In our lab meeting tommorow, Anoop will talk about a new perspective in summarizing a large amount of text and how we can visualize it. here’s the abstract of talk:
In natural language processing, the summarization of information in a large amount of text has typically been viewed as a type of natural language generation problem, e.g. “produce a 250 word summary of some documents based on some input query”. An alternative view, which will be the focus of this talk, is to use natural language parsing to extract facts from a collection of documents and then use information visualization to provide an interactive summarization of these facts.
The first step is to extract detailed facts about events from natural language text using a predicate-centered view of events (who did what to whom, when and how). We exploit semantic roles in order to create a predicate-centric ontology for entities which is used to create a knowledge base of facts about entities and their relationship with other entities.
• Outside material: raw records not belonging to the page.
Relaxed structures: MgMoN2

In MgMoN2, one Mo atom in 8 was replaced by Ti, Ag or Pb. All runs used one cell of 32 atoms, in which the atoms and the lattice relaxed.

MgMoN2 (P63/mmc), relaxed in optPBE-vdW (VASP):
{"group": "P6_3/mmc", "cell": {"a": 2.931, "c": 10.598}, "sites": [["Mg", "2a", 0, 0, 0], ["Mo", "2d", "1/3", "2/3", 0.75], ["N", "4f", "1/3", "2/3", 0.1271]]}

Ti substituting for Mo in MgMoN2 (P63/mmc), 1 in 8, relaxed in r2SCAN (our DFT code):
{"group": "P-6m2", "cell": {"a": 5.844, "c": 10.466}, "sites": [["Mg", "2h", "1/3", "2/3", 0.2473], ["Mg", "6n", 0.3321, 0.1661, 0.2468], ["Mo", "1f", "2/3", "1/3", 0.5], ["Mo", "3j", 0.003, 0.5015, 0], ["Mo", "3k", 0.1666, 0.3333, 0.5], ["N", "2g", 0, 0, 0.3781], ["N", "2i", "2/3", "1/3", 0.1217], ["N", "6n", 0.1671, 0.3341, 0.1211], ["N", "6n", 0.5001, 0.0002, 0.3779], ["Ti", "1a", 0, 0, 0]]}

Ti substituting for Mo in MgMoN2 (P63/mmc), 1 in 8, relaxed in PBEsol (our DFT code):
{"group": "P-6m2", "cell": {"a": 5.821, "c": 10.448}, "sites": [["Mg", "2h", "1/3", "2/3", 0.2471], ["Mg", "6n", 0.332, 0.166, 0.2466], ["Mo", "1f", "2/3", "1/3", 0.5], ["Mo", "3j", 0.0028, 0.5014, 0], ["Mo", "3k", 0.1666, 0.3333, 0.5], ["N", "2g", 0, 0, 0.3789], ["N", "2i", "2/3", "1/3", 0.121], ["N", "6n", 0.1671, 0.3342, 0.1205], ["N", "6n", 0.5001, 0.0002, 0.3786], ["Ti", "1a", 0, 0, 0]]}

Ti substituting for Mo in MgMoN2 (P63/mmc), 1 in 8, relaxed in optPBE-vdW (VASP):
{"group": "P-6m2", "cell": {"a": 5.887, "c": 10.537}, "sites": [["Mg", "2h", "1/3", "2/3", 0.2471], ["Mg", "6n", 0.332, 0.166, 0.2467], ["Mo", "1f", "2/3", "1/3", 0.5], ["Mo", "3j", 0.0028, 0.5014, 0], ["Mo", "3k", 0.1666, 0.3333, 0.5], ["N", "2g", 0, 0, 0.3778], ["N", "2i", "2/3", "1/3", 0.1221], ["N", "6n", 0.167, 0.3341, 0.1215], ["N", "6n", 0.5001, 0.0002, 0.3776], ["Ti", "1a", 0, 0, 0]]}

Ti substituting for Mo in MgMoN2 (P63/mmc), 1 in 8, relaxed in r2SCAN+rVV10 (our DFT code):
{"group": "P-6m2", "cell": {"a": 5.833, "c": 10.445}, "sites": [["Mg", "2h", "1/3", "2/3", 0.2472], ["Mg", "6n", 0.3321, 0.166, 0.2468], ["Mo", "1f", "2/3", "1/3", 0.5], ["Mo", "3j", 0.0029, 0.5014, 0], ["Mo", "3k", 0.1666, 0.3333, 0.5], ["N", "2g", 0, 0, 0.378], ["N", "2i", "2/3", "1/3", 0.1219], ["N", "6n", 0.167, 0.334, 0.1213], ["N", "6n", 0.5001, 0.0002, 0.3777], ["Ti", "1a", 0, 0, 0]]}

Ag substituting for Mo in MgMoN2 (P63/mmc), 1 in 8, spin-polarized, relaxed in r2SCAN (our DFT code):
{"group": "P-6m2", "cell": {"a": 5.89, "c": 10.516}, "sites": [["Ag", "1a", 0, 0, 0], ["Mg", "2h", "1/3", "2/3", 0.258], ["Mg", "6n", 0.3332, 0.1666, 0.2474], ["Mo", "1f", "2/3", "1/3", 0.5], ["Mo", "3j", 0.0101, 0.5051, 0], ["Mo", "3k", 0.1662, 0.3324, 0.5], ["N", "2g", 0, 0, 0.377], ["N", "2i", "2/3", "1/3", 0.1198], ["N", "6n", 0.1791, 0.3582, 0.1261], ["N", "6n", 0.5012, 0.0024, 0.3786]]}

Ag substituting for Mo in MgMoN2 (P63/mmc), 1 in 8, spin-polarized, relaxed in PBEsol (our DFT code) (doubtful):
{"group": "P-6m2", "cell": {"a": 5.865, "c": 10.492}, "sites": [["Ag", "1a", 0, 0, 0], ["Mg", "2h", "1/3", "2/3", 0.2581], ["Mg", "6n", 0.3331, 0.1665, 0.2469], ["Mo", "1f", "2/3", "1/3", 0.5], ["Mo", "3j", 0.0091, 0.5046, 0], ["Mo", "3k", 0.1663, 0.3325, 0.5], ["N", "2g", 0, 0, 0.3777], ["N", "2i", "2/3", "1/3", 0.1194], ["N", "6n", 0.1792, 0.3583, 0.1255], ["N", "6n", 0.5012, 0.0025, 0.3792]]}

Ag substituting for Mo in MgMoN2 (P63/mmc), 1 in 8, spin-polarized, relaxed in optPBE-vdW (VASP) (doubtful):
{"group": "P-6m2", "cell": {"a": 5.94, "c": 10.574}, "sites": [["Ag", "1a", 0, 0, 0], ["Mg", "2h", "1/3", "2/3", 0.2581], ["Mg", "6n", 0.333, 0.1665, 0.2469], ["Mo", "1f", "2/3", "1/3", 0.5], ["Mo", "3j", 0.0119, 0.5059, 0], ["Mo", "3k", 0.1662, 0.3324, 0.5], ["N", "2g", 0, 0, 0.3764], ["N", "2i", "2/3", "1/3", 0.1202], ["N", "6n", 0.1801, 0.3601, 0.1267], ["N", "6n", 0.5013, 0.0026, 0.3783]]}

Ag substituting for Mo in MgMoN2 (P63/mmc), 1 in 8, spin-polarized, relaxed in r2SCAN+rVV10 (our DFT code):
{"group": "P-6m2", "cell": {"a": 5.878, "c": 10.496}, "sites": [["Ag", "1a", 0, 0, 0], ["Mg", "2h", "1/3", "2/3", 0.258], ["Mg", "6n", 0.3331, 0.1665, 0.2474], ["Mo", "1f", "2/3", "1/3", 0.5], ["Mo", "3j", 0.0099, 0.5049, 0], ["Mo", "3k", 0.1662, 0.3324, 0.5], ["N", "2g", 0, 0, 0.3768], ["N", "2i", "2/3", "1/3", 0.12], ["N", "6n", 0.1789, 0.3579, 0.1263], ["N", "6n", 0.5012, 0.0024, 0.3784]]}

Ag substituting for Mo in MgMoN2 (P63/mmc), 1 in 8, spin-polarized, relaxed in HSE06 (our DFT code):
{"group": "P-6m2", "cell": {"a": 5.859, "c": 10.489}, "sites": [["Ag", "1a", 0, 0, 0], ["Mg", "2h", "1/3", "2/3", 0.2586], ["Mg", "6n", 0.3334, 0.1667, 0.2477], ["Mo", "1f", "2/3", "1/3", 0.5], ["Mo", "3j", 0.0105, 0.5052, 0], ["Mo", "3k", 0.1662, 0.3325, 0.5], ["N", "2g", 0, 0, 0.3777], ["N", "2i", "2/3", "1/3", 0.1189], ["N", "6n", 0.18, 0.3601, 0.125], ["N", "6n", 0.5012, 0.0025, 0.3795]]}

Pb substituting for Mo in MgMoN2 (P63/mmc), 1 in 8, relaxed in r2SCAN (our DFT code):
{"group": "P-6m2", "cell": {"a": 5.919, "c": 10.54}, "sites": [["Mg", "2h", "1/3", "2/3", 0.2542], ["Mg", "6n", 0.3349, 0.1675, 0.2501], ["Mo", "1f", "2/3", "1/3", 0.5], ["Mo", "3j", 0.0023, 0.5012, 0], ["Mo", "3k", 0.1664, 0.3328, 0.5], ["N", "2g", 0, 0, 0.3781], ["N", "2i", "2/3", "1/3", 0.1209], ["N", "6n", 0.1754, 0.3508, 0.1273], ["N", "6n", 0.5007, 0.0014, 0.379], ["Pb", "1a", 0, 0, 0]]}

Pb substituting for Mo in MgMoN2 (P63/mmc), 1 in 8, relaxed in PBEsol (our DFT code):
{"group": "P-6m2", "cell": {"a": 5.904, "c": 10.516}, "sites": [["Mg", "2h", "1/3", "2/3", 0.2552], ["Mg", "6n", 0.3351, 0.1675, 0.2496], ["Mo", "1f", "2/3", "1/3", 0.5], ["Mo", "3j", 0.0036, 0.5018, 0], ["Mo", "3k", 0.1663, 0.3327, 0.5], ["N", "2g", 0, 0, 0.3788], ["N", "2i", "2/3", "1/3", 0.12], ["N", "6n", 0.1767, 0.3533, 0.1269], ["N", "6n", 0.5008, 0.0016, 0.3797], ["Pb", "1a", 0, 0, 0]]}

Pb substituting for Mo in MgMoN2 (P63/mmc), 1 in 8, relaxed in optPBE-vdW (VASP):
{"group": "P-6m2", "cell": {"a": 5.973, "c": 10.607}, "sites": [["Mg", "2h", "1/3", "2/3", 0.2552], ["Mg", "6n", 0.3352, 0.1676, 0.2497], ["Mo", "1f", "2/3", "1/3", 0.5], ["Mo", "3j", 0.0036, 0.5018, 0], ["Mo", "3k", 0.1663, 0.3326, 0.5], ["N", "2g", 0, 0, 0.3776], ["N", "2i", "2/3", "1/3", 0.1211], ["N", "6n", 0.1767, 0.3533, 0.128], ["N", "6n", 0.5009, 0.0017, 0.3787], ["Pb", "1a", 0, 0, 0]]}

Pb substituting for Mo in MgMoN2 (P63/mmc), 1 in 8, relaxed in r2SCAN+rVV10 (our DFT code):
{"group": "P-6m2", "cell": {"a": 5.907, "c": 10.519}, "sites": [["Mg", "2h", "1/3", "2/3", 0.2542], ["Mg", "6n", 0.3349, 0.1674, 0.2501], ["Mo", "1f", "2/3", "1/3", 0.5], ["Mo", "3j", 0.0022, 0.5011, 0], ["Mo", "3k", 0.1664, 0.3328, 0.5], ["N", "2g", 0, 0, 0.3779], ["N", "2i", "2/3", "1/3", 0.1211], ["N", "6n", 0.1753, 0.3505, 0.1276], ["N", "6n", 0.5007, 0.0014, 0.3787], ["Pb", "1a", 0, 0, 0]]}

The next step is to use information visualization to provide a summarization of the facts in this automatically extracted knowledge base. The user can interact with the visualization to find summaries that have different granularities. This enables the discovery of extremely uncommon facts easily.
We have used this methodology to build an interactive visualization of events in human history by machine reading Wikipedia articles. I will demo the visualization and describe the results of a user study that evaluates this interactive visualization for a summarization task.
Thursday, Oct 26, 10-11 AM, Location: TASC1 9408.